Gates predicted that 60 percent of U.S. homes would have personal computers by 2001, with 85 percent of those connected to the Internet, which he said represented a far faster penetration rate than that of the automobile. Cars were in only 40 percent of U.S. households 80 years after their invention, he said.

Just 20 years after the inception of the PC, the devices are in more than 40 percent of U.S. homes, with about half of those homes connected to the Internet.

Windows 98, as the latest platform positioned for home use, is ''an early milestone but a quite significant milestone,'' Gates said.

''Windows 98 is just the beginning,'' he said. ''The majority of what we're going to do is in front of us.''

Windows 98 has gotten a lukewarm response in the trade and general media and among some consumers, and Microsoft officials acknowledge the product is only a modest update of the hugely successful Windows 95 platform launched three years ago.

But Brad Chase, Microsoft's vice president for Windows marketing, described the company as heartened by the early retail response, and he said more than 120,000 units had been sold before the formal launch through advance ordering programs.
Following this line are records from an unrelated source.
First-principles data

| compound | space group | case | method | work function [eV] | experiment |
|---|---|---|---|---|---|
| cubic SnGaNb6 (201) | Pm-3 | - | r2SCAN | 3.98 | - |
| Hf2Rh3Cd | P4/mmm | (001) surface | r2SCAN | 3.81 | - |
| Heusler InAg2La (311) | - | - | r2SCAN | 3.44 | - |
| trigonal Bi2CuNi (10-13) | P-3m1 | treated as non-magnetic | r2SCAN | 4.04 | - |
| ZrSn2 | Fddd | (001) surface | r2SCAN | 3.98 | - |
| Zr3P | P42/n | (510) surface | r2SCAN | 3.40 | - |
| hexagonal NbSi2 (11-21) | - | - | r2SCAN | 4.32 | NbSi2 (P6222): work function = 4.18 eV (298 K) |
| trigonal Ta3C2 (01-17) | P-3m1 | - | r2SCAN | 4.00 | - |
| Sc3GaO | Pm-3m | (111) surface | r2SCAN | 4.02 | - |
| tetragonal Pt2TiMg (102) | P4/mmm | - | r2SCAN | 4.16 | - |
| orthorhombic Ga9Pd2Lu3 (100) | Immm | - | r2SCAN | 4.31 | - |
| orthorhombic GaTi3C (130) | Cmcm | - | r2SCAN | 4.09 | - |
| rhombohedral Al3AuHf2 (11-23) | R-3m | - | r2SCAN | 4.16 | - |
| orthorhombic GaRu2Y2 (011) | Immm | - | r2SCAN | 3.79 | - |
| orthorhombic CoFeGe4 (100) | Cmmm | - | r2SCAN | 4.87 | - |
| cubic CdPt7 (110) | Fm-3m | - | r2SCAN | 5.02 | - |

At the launch event in a San Francisco wharf warehouse, viewed by about 100,000 people in theaters and retail stores nationwide, Microsoft promoted the benefits of Windows 98 through videotaped testimonials from students, senior citizens, a quadriplegic and country music star Reba McEntire.

Chase made no apologies for the emotional tone of the case studies, which reflected a strong emphasis on home rather than business use of Windows 98.

''The reason I got into this business is the ability to really impact people and how they live their lives,'' he said. ''This is about real customers, and they really do use the product this way.''
Analysts expect a relatively low upgrade rate for Windows 98 among the more than 100 million computers worldwide running Windows 95. But the new system is expected quickly to become virtually the only option available on new PCs in the retail marketplace.

Gates said Microsoft would have a major new platform for consumers within about three years.

''Today we don't know exactly what that will be,'' he said. ''But we're driving toward that with even more resources.